• _Task instructions_
[A] Do these statements agree with the text on sentence-mitigation plans? Answer yes or no for each and quote the deciding words exactly.
(i) Someone in the speaker's audience knew the best time to plant an oak tree.
(ii) The speaker named today as the second-best time to plant an oak tree.
(iii) Once federal authorities target a person for prosecution, their conviction rates are below 85 percent.
[B] According to the text on sentence-mitigation plans, which laws did the narrator violate in the eyes of the authorities?

• _Selected extract_
When is the right time think about a sentence-mitigation plan?

Answering that question reminds me of an old saying about the best time to plant an oak tree. I heard a speaker ask that question to members of his audience. Predictably, audience members ventured a guess.

  • In the morning?
  • In the winter?
  • In the summer?

No one had a clue.

Pausing for dramatic effect, the speaker then gave the answer. The best time to plant an oak tree was 20 years ago. The second-best time is today.

 We could say the same thing about a sentence-mitigation plan. Too often, a defendant doesn’t do anything to prepare for the sentencing hearing.

It’s understandable. Many defendants don’t think of themselves as criminals. Regardless of what type of activity brought them to the attention of authorities, they think that they’re different, immune from the law enforcement. They may not know anyone that has been through the criminal justice system, and they cannot conceive of themselves going into the system. 

  • How do you see yourself? 

But authorities saw me differently. In their eyes, I violated securities laws. That made me a target for prosecution. And when federal authorities target a person for prosecution, their conviction rates exceed 85 percent. With those odds, it makes a lot of sense to begin thinking about a sentence-mitigation plan at the soonest possible time. Regardless of what type of charge a person faces, it’s important to realize that sentencing proceedings will likely follow. Sentence-mitigation plans can help.

Start with an understanding of what the defense attorney will do. Attorneys will work with:

  • The evidence against the individual,
  • The procedural rules that determine what evidence the court will consider,
  • The substantive law that Congress has passed,
  • The case law that judges have decided,
  • The prosecutor’s ability to prove a case against the defendant.

• _Data segment_
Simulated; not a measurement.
{"material": "amorphous SiO₂/largely crystalline HfO₂ with an oxide layer of 75% Mo and 25% Gd", "family": "dipole layers between amorphous silica and largely crystalline hafnia", "design": {"dopant": "Mo", "codopant": "Gd", "share": 25}, "added_cations_1e14_per_cm2": {"Gd": 1.81, "Mo": 5.44}, "method": "Learned potentials made this structure. NEP89 quenched the two films, and PET-MAD relaxed them, and then, with every mass set to 25 u, melted the middle of the stack at 5000 K, held it at 3200 K for 4.5 ps, cooled it to 1400 K in 9 ps and then to 100 K, and relaxed it. r²SCAN in VASP at 420 eV (PAW, Γ point, dipole correction) then relaxed it for up to 12 steps, towards 0.12 eV/Å. Atoms tagged 0 stayed where the potentials put them, and those tagged 2 moved as one body. A threshold shift is the vacuum step of a blank, which is the same stack with a layer of HfO₂, less this stack's. The learned potential is poor for open 4f shells, so it melted Y in place of Gd, and only the DFT relaxation tells the two apart. There Gd is trivalent, with its 4f electrons held in the core, so their levels are left out of the gap. Our DFT code has no PAW file of Eu, Gd or Yb with 4f in the core, so VASP calculated these cells. The undoped ones are our DFT code's.", "check_against_measurements": "This method missed its check: for six elements, differences between mean shifts were 0.32 V off, where 0.25 was allowed and predicting no change gives 0.44. That supports a large change's direction, and not its size. The other quantities are unchecked. Measured with Gd alone, in other stacks: about −0.35 V from a cap of unknown dose, though +0.11 V without the gate's silicon overlayer (Caraveo-Frescas et al., Applied Physics Letters, 2012). No measured shift was compared for Mo.", "limits": "There is no silicon channel, gate metal or fixed charge, and the layer was put at the interface by hand. The potentials have no explicit long-range electrostatics. PET-MAD's energies favour large dipoles more than r²SCAN's do, so it probably exaggerates differences between layers. The slab's free faces can set its gap. The melt's height is fixed by an assumed volume for each oxide, which the added thickness mostly repeats.", "note": "This is one small glass. Its step scatters from glass to glass by 0.6 to 1.2 V, depending on the layer, so only the mean of many is a prediction. A state's shares are of its weight inside VASP's PAW spheres, and another division would give other shares.", "zero_of_the_shifts": "The blank only adds HfO₂ to HfO₂, which should shift nothing, yet its vacuum step lies 0.26 ± 0.05 V from that of the stack with no layer, for an unknown cause. So the zero of these shifts is unsure by about that much, and those from the blank were mostly more negative than the measured ones.", "threshold_shift_of_all_cells_V": {"mean": -0.372, "standard_error": 0.076, "cells": 127, "mean_from_the_stack_with_no_layer": -0.111}, "r2SCAN": {"vacuum_step_hafnia_less_silica_eV": -1.97, "slab_gap_eV": 2.358, "highest_filled_state_shares": {"O": 0.95, "Si": 0.0, "Hf": 0.05, "Gd": 0.0, "Mo": 0.0}, "lowest_empty_state_shares": {"O": 0.23, "Si": 0.0, "Hf": 0.05, "Gd": 0.02, "Mo": 0.7}, "threshold_shift_V": 0.618, "largest_force_left_eV_per_angstrom": 0.412, "dopants": {"Gd": {"effective_coordination_number": 6.09, "oxygen_bond_angstrom": 2.325, "share_of_its_oxygens_on_Si": 0.08, "share_of_its_oxygens_on_Hf": 0.77}, "Mo": {"effective_coordination_number": 4.22, "oxygen_bond_angstrom": 1.817, "share_of_its_oxygens_on_Si": 0.04, "share_of_its_oxygens_on_Hf": 0.46}}, "Si_O_Si_bridges": 47, "oxygens_on_one_Si": 2, "O_O_bonds": 0}, "structure_from_the_learned_potentials": {"cell_angstrom": [10.5, 10.5, 30.0], "elements": "O O O O Si O O Si O Si O Si O O O O O Si Si O O Si Si Si O Si O O O Si O O O Si Si O O O Si O Si O O Si O Si O O Si O O O O O Si O O O O O O Si O Si Si O O O Si O O Si O O Hf O O O O O Hf O Hf Hf O O O Hf Hf O Hf Hf O O Hf Hf O O O O O O O O O Hf O O Hf Hf O O O O O O O Hf O O O Hf Hf Hf O Hf Hf O O O Hf O O O Hf O O O Hf O Hf O Hf O Gd O O O O O Mo O O O O O Mo O O O O O Mo O O Mo Gd Mo O Mo O O O", "tags": "11101010110011101010101001111111010100000111000000000001100111001111000111221212221211212222211111112212122121221211212111211122221221122111212211111111111111111111111111111", "positions_angstrom": [[2.752, 6.68, 15.027], [7.892, 8.418, 9.462], [9.83, 2.268, 11.864], [5.884, 2.443, 5.358], [0.765, 1.646, 11.408], [0.564, 1.267, 5.273], [7.127, 2.022, 11.776], [8.22, 1.629, 8.158], [8.845, 5.953, 9.12], [3.7, 5.466, 10.336], [4.979, 0.571, 7.123], [3.121, 4.092, 7.54], [10.345, 9.335, 14.148], [10.48, 8.956, 9.54], [7.517, 8.778, 14.122], [8.508, 2.124, 5.118], [9.259, 9.594, 11.71], [9.2, 8.319, 5.735], [1.319, 8.269, 8.871], [8.0, 7.351, 5.129], [5.749, 0.875, 9.757], [5.835, 0.018, 8.376], [9.152, 8.552, 10.497], [1.862, 1.843, 8.635], [3.276, 1.653, 5.489], [4.237, 7.922, 8.887], [8.507, 2.115, 9.635], [3.152, 4.977, 8.889], [0.141, 5.36, 11.291], [1.207, 6.598, 11.197], [8.289, 4.327, 11.129], [1.186, 6.821, 9.57], [7.012, 6.582, 7.406], [9.14, 5.642, 10.708], [3.934, 6.487, 6.027], [2.857, 8.717, 9.297], [9.583, 1.3, 7.355], [5.411, 6.386, 5.333], [4.66, 1.943, 6.307], [0.157, 7.94, 5.086], [6.974, 6.236, 5.805], [1.031, 0.194, 12.099], [3.21, 2.026, 9.552], [8.45, 2.702, 11.132], [1.915, 0.639, 7.543], [9.534, 1.0, 5.751], [1.792, 3.168, 7.672], [2.84, 7.321, 5.168], [8.152, 7.243, 8.366], [7.395, 0.229, 7.97], [2.162, 9.77, 5.282], [4.149, 7.168, 7.469], [7.429, 4.682, 5.486], [3.195, 5.057, 6.252], [1.643, 8.293, 5.665], [4.494, 1.687, 11.875], [4.635, 6.768, 9.986], [9.048, 9.944, 5.484], [7.467, 2.858, 7.4], [0.914, 7.973, 12.048], [4.25, 4.079, 10.983], [5.887, 1.066, 11.352], [4.41, 3.12, 7.397], [1.981, 0.748, 5.898], [3.478, 2.635, 11.052], [0.726, 1.568, 9.758], [5.404, 9.016, 8.714], [2.019, 2.633, 11.767], [7.337, 3.072, 5.792], [9.196, 7.953, 7.338], [1.437, 8.235, 7.262], [0.17, 9.383, 12.591], [5.758, 8.851, 19.25], [0.46, 8.692, 21.24], [2.212, 0.565, 24.486], [0.46, 6.963, 24.911], [0.518, 8.222, 17.467], [2.216, 9.811, 22.902], [9.145, 8.802, 19.374], [5.713, 9.819, 22.899], [9.212, 0.566, 24.484], [5.713, 7.292, 23.099], [9.219, 10.15, 20.799], [5.712, 0.568, 24.483], [7.461, 5.945, 21.068], [5.729, 3.374, 19.36], [5.712, 2.042, 23.093], [6.151, 9.953, 17.492], [7.464, 8.405, 23.382], [7.463, 4.523, 24.856], [5.712, 5.818, 24.487], [0.464, 3.151, 23.384], [3.964, 4.522, 24.859], [0.468, 3.483, 21.167], [7.494, 7.428, 19.627], [2.198, 4.831, 20.749], [3.947, 5.925, 21.009], [7.436, 0.834, 20.991], [7.461, 2.456, 17.689], [6.472, 0.846, 14.362], [0.463, 4.521, 24.856], [9.213, 7.287, 23.09], [5.409, 9.413, 15.725], [7.466, 6.965, 24.909], [7.405, 8.728, 21.256], [7.464, 3.155, 23.382], [2.213, 7.284, 23.096], [8.914, 7.134, 11.322], [3.962, 8.403, 23.386], [9.255, 4.893, 20.816], [7.463, 9.773, 24.857], [0.461, 9.771, 24.853], [7.452, 3.394, 21.187], [2.213, 2.034, 23.095], [3.955, 0.751, 20.977], [3.995, 8.671, 21.187], [3.961, 6.964, 24.914], [5.702, 4.85, 20.774], [9.214, 2.037, 23.095], [7.29, 5.084, 17.336], [3.993, 3.395, 21.255], [2.212, 10.128, 20.816], [3.962, 3.154, 23.384], [3.93, 7.386, 19.515], [2.189, 6.293, 19.235], [1.991, 9.558, 17.432], [2.212, 5.814, 24.488], [5.712, 4.57, 22.901], [3.962, 1.714, 24.91], [3.964, 9.772, 24.86], [4.039, 2.208, 19.566], [7.462, 1.716, 24.908], [9.21, 9.815, 22.899], [8.978, 1.045, 19.189], [5.729, 10.12, 20.83], [9.214, 4.564, 22.898], [0.463, 1.712, 24.914], [5.694, 6.337, 19.279], [0.405, 7.461, 19.519], [5.808, 0.871, 19.116], [9.212, 5.817, 24.482], [9.205, 6.298, 19.248], [0.464, 8.4, 23.381], [2.215, 4.563, 22.903], [0.526, 2.282, 19.221], [0.511, 0.689, 20.776], [9.031, 3.514, 19.332], [4.616, 8.377, 13.727], [7.319, 7.936, 17.492], [1.041, 2.109, 14.526], [6.067, 9.613, 13.896], [0.323, 2.985, 17.073], [7.833, 10.433, 16.704], [5.385, 6.659, 15.75], [0.377, 0.228, 16.659], [2.44, 3.432, 19.252], [7.068, 6.46, 16.39], [8.489, 6.724, 15.391], [2.672, 6.003, 11.477], [8.768, 2.047, 15.254], [6.358, 3.488, 15.289], [0.468, 5.993, 21.022], [6.859, 2.001, 15.879], [2.459, 0.749, 18.773], [6.033, 10.104, 12.088], [3.788, 7.936, 15.405], [9.365, 8.88, 15.984], [10.485, 1.829, 15.802], [5.403, 1.288, 16.685], [7.606, 2.274, 19.5], [2.178, 8.782, 19.354], [2.64, 9.35, 15.506], [3.72, 8.184, 17.42]]}, "structure_after_r2SCAN": {"cell_angstrom": [10.5, 10.5, 30.0], "elements": "O O O O Si O O Si O Si O Si O O O O O Si Si O O Si Si Si O Si O O O Si O O O Si Si O O O Si O Si O O Si O Si O O Si O O O O O Si O O O O O O Si O Si Si O O O Si O O Si O O Hf O O O O O Hf O Hf Hf O O O Hf Hf O Hf Hf O O Hf Hf O O O O O O O O O Hf O O Hf Hf O O O O O O O Hf O O O Hf Hf Hf O Hf Hf O O O Hf O O O Hf O O O Hf O Hf O Hf O Gd O O O O O Mo O O O O O Mo O O O O O Mo O O Mo Gd Mo O Mo O O O", "tags": "11101010110011101010101001111111010100000111000000000001100111001111000111221212221211212222211111112212122121221211212111211122221221122111212211111111111111111111111111111", "positions_angstrom": [[3.441, 6.198, 15.248], [7.93, 8.398, 9.499], [9.853, 2.208, 11.882], [5.884, 2.443, 5.358], [0.794, 1.621, 11.389], [0.564, 1.267, 5.273], [7.148, 1.966, 11.783], [8.22, 1.629, 8.158], [8.839, 5.916, 9.084], [3.753, 5.426, 10.329], [4.979, 0.571, 7.123], [3.121, 4.092, 7.54], [10.645, 9.323, 14.184], [10.531, 8.95, 9.54], [7.732, 8.012, 13.272], [8.508, 2.124, 5.118], [9.359, 9.515, 11.759], [9.2, 8.319, 5.735], [1.358, 8.254, 8.865], [8.0, 7.351, 5.129], [5.742, 0.908, 9.732], [5.835, 0.018, 8.376], [9.228, 8.517, 10.497], [1.862, 1.843, 8.635], [3.276, 1.653, 5.489], [4.27, 7.903, 8.892], [8.52, 2.091, 9.641], [3.167, 4.96, 8.896], [0.209, 5.268, 11.209], [1.252, 6.533, 11.164], [8.33, 4.286, 11.137], [1.217, 6.798, 9.548], [7.012, 6.582, 7.406], [9.2, 5.574, 10.652], [3.934, 6.487, 6.027], [2.889, 8.69, 9.312], [9.583, 1.3, 7.355], [5.411, 6.386, 5.333], [4.66, 1.943, 6.307], [0.157, 7.94, 5.086], [6.974, 6.236, 5.805], [1.105, 0.155, 12.025], [3.214, 1.992, 9.551], [8.474, 2.658, 11.143], [1.915, 0.639, 7.543], [9.534, 1.0, 5.751], [1.792, 3.168, 7.672], [2.84, 7.321, 5.168], [8.152, 7.243, 8.366], [7.395, 0.229, 7.97], [2.162, 9.77, 5.282], [4.149, 7.168, 7.469], [7.429, 4.682, 5.486], [3.195, 5.057, 6.252], [1.643, 8.293, 5.665], [4.509, 1.634, 11.876], [4.682, 6.736, 9.978], [9.048, 9.944, 5.484], [7.467, 2.858, 7.4], [1.0, 7.91, 12.033], [4.299, 4.03, 10.966], [5.901, 1.034, 11.324], [4.41, 3.12, 7.397], [1.981, 0.748, 5.898], [3.503, 2.597, 11.046], [0.72, 1.574, 9.746], [5.426, 9.011, 8.728], [2.037, 2.628, 11.747], [7.337, 3.072, 5.792], [9.196, 7.953, 7.338], [1.437, 8.235, 7.262], [0.305, 9.332, 12.582], [6.613, 8.405, 19.172], [1.224, 8.384, 21.072], [3.018, 0.305, 24.316], [1.265, 6.703, 24.74], [1.378, 7.856, 17.397], [3.021, 9.552, 22.732], [9.943, 8.488, 19.157], [6.518, 9.559, 22.728], [10.017, 0.306, 24.314], [6.518, 7.032, 22.929], [9.982, 9.835, 20.598], [6.518, 0.309, 24.313], [8.266, 5.646, 20.924], [6.577, 2.863, 19.318], [6.518, 1.782, 22.923], [6.622, 9.439, 17.322], [8.269, 8.146, 23.212], [8.268, 4.263, 24.685], [6.518, 5.558, 24.317], [1.269, 2.891, 23.214], [4.769, 4.262, 24.689], [1.251, 3.181, 20.983], [8.298, 7.092, 19.507], [3.032, 4.508, 20.585], [4.779, 5.615, 20.876], [8.103, 0.538, 20.608], [8.102, 1.948, 17.531], [7.439, 0.168, 14.127], [1.268, 4.261, 24.685], [10.018, 7.027, 22.919], [6.18, 8.876, 15.402], [8.271, 6.706, 24.739], [8.251, 8.464, 21.101], [8.269, 2.895, 23.211], [3.018, 7.024, 22.926], [9.053, 7.071, 11.268], [4.767, 8.143, 23.216], [10.071, 4.58, 20.658], [8.268, 9.513, 24.687], [1.266, 9.511, 24.683], [8.34, 3.128, 21.038], [3.018, 1.774, 22.924], [4.701, 0.46, 20.948], [4.81, 8.37, 21.04], [4.766, 6.704, 24.744], [6.527, 4.484, 20.627], [10.019, 1.777, 22.925], [8.135, 4.595, 16.832], [4.795, 3.121, 21.11], [2.982, 9.826, 20.684], [4.767, 2.895, 23.214], [4.775, 7.037, 19.416], [3.04, 5.965, 19.083], [2.809, 9.225, 17.373], [3.018, 5.555, 24.318], [6.517, 4.31, 22.73], [4.767, 1.454, 24.74], [4.769, 9.512, 24.689], [4.796, 1.814, 19.464], [8.267, 1.456, 24.738], [10.016, 9.555, 22.729], [9.849, 0.758, 19.046], [6.455, 9.782, 20.643], [10.019, 4.304, 22.728], [1.268, 1.452, 24.743], [6.51, 5.899, 19.11], [1.236, 7.124, 19.396], [6.105, 0.284, 18.829], [10.018, 5.557, 24.312], [10.022, 5.982, 19.109], [1.269, 8.14, 23.211], [3.02, 4.303, 22.733], [1.361, 1.941, 19.015], [1.287, 0.36, 20.643], [9.807, 3.277, 19.062], [4.963, 7.914, 13.506], [8.052, 7.445, 17.374], [1.871, 1.59, 14.388], [6.518, 9.126, 13.537], [1.106, 2.649, 16.831], [8.383, 9.959, 16.683], [6.092, 6.263, 15.557], [1.201, -0.103, 16.722], [3.273, 3.109, 19.1], [7.815, 6.101, 16.133], [9.189, 6.588, 15.144], [2.719, 5.954, 11.467], [9.544, 1.552, 15.216], [7.111, 2.818, 14.924], [1.301, 5.668, 20.857], [7.595, 1.352, 15.587], [3.218, 0.411, 18.707], [6.086, 10.028, 11.948], [4.482, 7.519, 15.254], [10.065, 8.559, 16.156], [11.287, 1.384, 15.665], [6.08, 0.741, 16.355], [8.473, 2.026, 19.25], [3.013, 8.427, 19.262], [3.342, 8.939, 15.454], [4.701, 8.043, 17.343]]}, "run_times": ["melt and quench of 2 cells with the learned potential PET-MAD, 64 runs (173 atoms): 2,677 to 6,083 s each on 4 vCPUs (AMD EPYC, Intel Xeon).", "r²SCAN relaxation in VASP, 128 runs (173 atoms): 1,698 to 10,120 s each on 16 vCPUs (AMD EPYC, Intel Xeon).", "HSE06 single point in VASP, 4 runs (173 atoms): 1,449 to 2,208 s each on 16 vCPUs (AMD EPYC, Intel Xeon)."]}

• _Your written answers_
[A]
(i) No: "No one had a clue."
(ii) Yes: "The second-best time is today."
(iii) No: "their conviction rates exceed 85 percent"

[B] Securities laws.